The mayor of Paris said on Sunday, Dec 7, 2014, that she wants the city's historic centre to become "semi-pedestrianised" as she lays out a plan to tackle traffic and pollution in the French capital. -- PHOTO: AFP
The mayor of Paris said on Sunday, Dec 7, 2014, that she wants the city's historic centre to become "semi-pedestrianised" as she lays out a plan to tackle traffic and pollution in the French capital. -- PHOTO: AFP

PARIS (AFP) - The mayor of Paris said Sunday she wants the city's historic centre to become "semi-pedestrianised" as she lays out a plan to tackle traffic and pollution in the French capital.

"In the four central districts, apart from bikes, buses and taxis, the only vehicles allowed will be residents' cars, delivery vehicles and emergency vehicles," Anne Hidalgo said in an interview with the Journal du Dimanche weekly.

Hidalgo said the proposed scheme would start at weekends but could be "quickly" rolled out for the rest of the week.

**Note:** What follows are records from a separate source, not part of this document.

96
Lattice="9.0906 -5.5134 0 9.0906 5.5134 0 0 -5.5134 9.7876" pbc="T T T"
O 10.439 -3.317 0.336
O 5.767 -3.412 0.396
O 5.551 -0.667 0.398
O 10.124 -0.633 0.385
O 14.691 -0.649 0.37
O 5.744 2.078 0.357
O 10.321 2.11 0.437
O 9.594 4.588 0.8
Ti 15.749 -2.032 1.085
Li 9.091 -4.228 1.221
Ti 11.35 -1.841 1.151
Ti 4.462 0.867 1.243
Ti 9.091 0.914 1.221
Ti 13.721 0.868 1.199
Ti 6.833 -1.842 1.293
Ti 2.434 -2.032 1.358
O 17.68 -0.925 1.643
O 12.416 -3.412 2.046
O 12.631 -0.667 2.044
O 7.863 2.111 2.006
O 7.744 -3.317 2.107
O 3.492 -0.649 2.072
O 8.059 -0.633 2.058
O 12.44 2.078 2.087
O 5.62 -4.87 2.819
O 10.323 -2.103 2.832
O 14.936 -2.05 2.794
O 10.141 0.645 2.845
O 5.591 0.696 2.84
O 1.309 -2.157 2.936
O 5.733 -2.054 2.875
O 10.197 -4.903 2.978
Ti 6.865 -3.707 3.624
Ti 11.331 -3.712 3.646
Ti 9.101 -0.988 3.677
Ti 13.597 -0.964 3.658
Ti 4.538 -0.913 3.72
Ti 6.842 1.83 3.662
Ti 11.323 1.755 3.738
Ti 9.288 -6.4 3.8
O 8.088 -4.885 4.464
O 12.618 -4.822 4.517
O 3.338 -2.1 4.525
O 7.849 -2.095 4.508
O 12.412 -2.062 4.527
O 16.971 -2.058 4.454
O 12.616 0.642 4.493
O 8.065 0.681 4.484
O 5.6 -6.14 5.28
O 1.245 -3.419 5.314
O 5.763 -3.393 5.306
O 10.319 -3.391 5.314
O 14.886 -3.362 5.261
O 5.582 -0.603 5.299
O 10.12 -0.639 5.286
O 10.176 -6.181 5.357
Ti 6.841 -7.275 6.065
Ti 4.545 -4.575 6.116
Ti 9.116 -4.528 6.123
Ti 13.637 -4.463 6.115
Ti 6.706 -1.85 6.052
Ti 9.067 0.986 6.107
Ti 11.476 -7.363 6.179
Ti 11.343 -1.762 6.166
O 8.063 -6.152 6.946
O 12.6 -6.117 6.931
O 3.33 -3.393 6.926
O 7.849 -3.418 6.917
O 16.955 -3.39 6.916
O 8.006 -0.668 6.874
O 12.388 -3.362 6.97
O 12.583 -0.626 6.951
O 5.771 -7.576 7.702
O 10.333 -7.61 7.721
O 5.568 -4.871 7.736
O 10.12 -4.832 7.745
O 14.657 -4.822 7.711
O 5.753 -2.1 7.704
O 1.004 -4.885 7.766
O 10.302 -2.059 7.776
Ti 8.895 -0.886 8.43
Ti 13.644 -6.427 8.511
Ti 6.86 -3.759 8.492
Ti 4.586 -6.478 8.573
Ti 9.081 -6.502 8.555
Ti 2.226 -3.707 8.606
Ti 11.341 -3.683 8.568
Ti 15.943 -3.712 8.583
O 17.076 -4.904 9.252
O 7.783 -2.156 9.294
O 7.859 -7.616 9.397
O 12.449 -7.567 9.355
O 3.473 -4.87 9.41
O 8.043 -4.869 9.384
O 12.593 -4.818 9.389
O 12.337 -2.05 9.436

Li in place of one Ti atom (LiO64Ti31, charge -1), loosely relaxed in HSE06:
96
Lattice="9.0906 -5.5134 0 9.0906 5.5134 0 0 -5.5134 9.7876" pbc="T T T"
O 10.438 -3.322 0.344
O 5.752 -3.409 0.39
O 5.554 -0.658 0.399
O 10.117 -0.653 0.384
O 14.699 -0.652 0.382
O 5.79 2.107 0.383
O 10.33 2.06 0.422
O 9.665 4.646 0.774
Ti 15.859 -1.936 1.132
Li 9.093 -4.391 1.226
Ti 11.337 -1.864 1.157
Ti 4.521 0.908 1.23
Ti 9.091 0.901 1.221
Ti 13.663 0.908 1.211
Ti 2.324 -1.936 1.312
Ti 6.844 -1.864 1.287
O 17.609 -0.866 1.669
O 12.628 -0.658 2.044
O 7.854 2.061 2.02
O 12.431 -3.409 2.051
O 7.746 -3.322 2.098
O 3.483 -0.652 2.061
O 8.065 -0.654 2.058
O 12.394 2.107 2.061
O 5.599 -4.856 2.815
O 10.331 -2.104 2.846
O 14.954 -2.036 2.794
O 10.139 0.636 2.849
O 5.588 0.688 2.846
O 1.284 -2.159 2.929
O 5.736 -2.06 2.868
O 10.211 -4.895 2.998
Ti 6.854 -3.701 3.618
Ti 9.244 -6.385 3.714
Ti 11.349 -3.707 3.654
Ti 9.109 -0.983 3.682
Ti 13.6 -0.958 3.651
Ti 4.525 -0.918 3.696
Ti 6.857 1.825 3.66
Ti 11.335 1.766 3.708
O 16.959 -2.062 4.45
O 8.074 -4.88 4.457
O 12.618 -4.835 4.52
O 3.329 -2.099 4.513
O 7.854 -2.094 4.508
O 12.419 -2.061 4.525
O 12.616 0.65 4.487
O 8.061 0.669 4.494
O 10.149 -6.194 5.323
O 5.597 -6.141 5.278
O 1.247 -3.435 5.311
O 5.766 -3.39 5.31
O 10.319 -3.398 5.32
O 14.881 -3.375 5.265
O 10.124 -0.653 5.294
O 5.584 -0.622 5.296
Ti 6.832 -7.283 6.055
Ti 4.545 -4.552 6.115
Ti 9.103 -4.54 6.112
Ti 13.637 -4.486 6.115
Ti 6.744 -1.828 6.076
Ti 9.08 0.974 6.118
Ti 11.438 -7.342 6.155
Ti 11.351 -1.77 6.177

The mayor also said that the amount of cycle lanes would be "doubled by 2020" as part of a 100-million-euro (S$162.5 million) bike development plan.

She said she also wanted to roll out a system of electric-powered bikes along the same lines as the city's popular Velib bike hire network.

Central Paris has a relatively high population density in European terms and tourists are often surprised by the traffic levels in and around the historic sights of the world's most visited city.

The city also experiences periodic pollution spikes forcing authorities to impose temporary speed limits on motorists and even to ban vehicles from running on certain days.

Hidalgo said she wanted to limit the traffic on some of the most polluted streets - like the iconic but traffic clogged Champs-Elysees - to "clean vehicles." As an "experimental" measure, she suggested allowing only ultra-low emitting cars on these major thoroughfares.

"I want diesel cars out of Paris by 2020 and if possible beyond the peripherique," said the mayor, referring to the constantly choked ring road.

"Today, 60 percent of Parisians don't have their own car whereas in 2011, it was 40 percent. It's moving quickly," she said.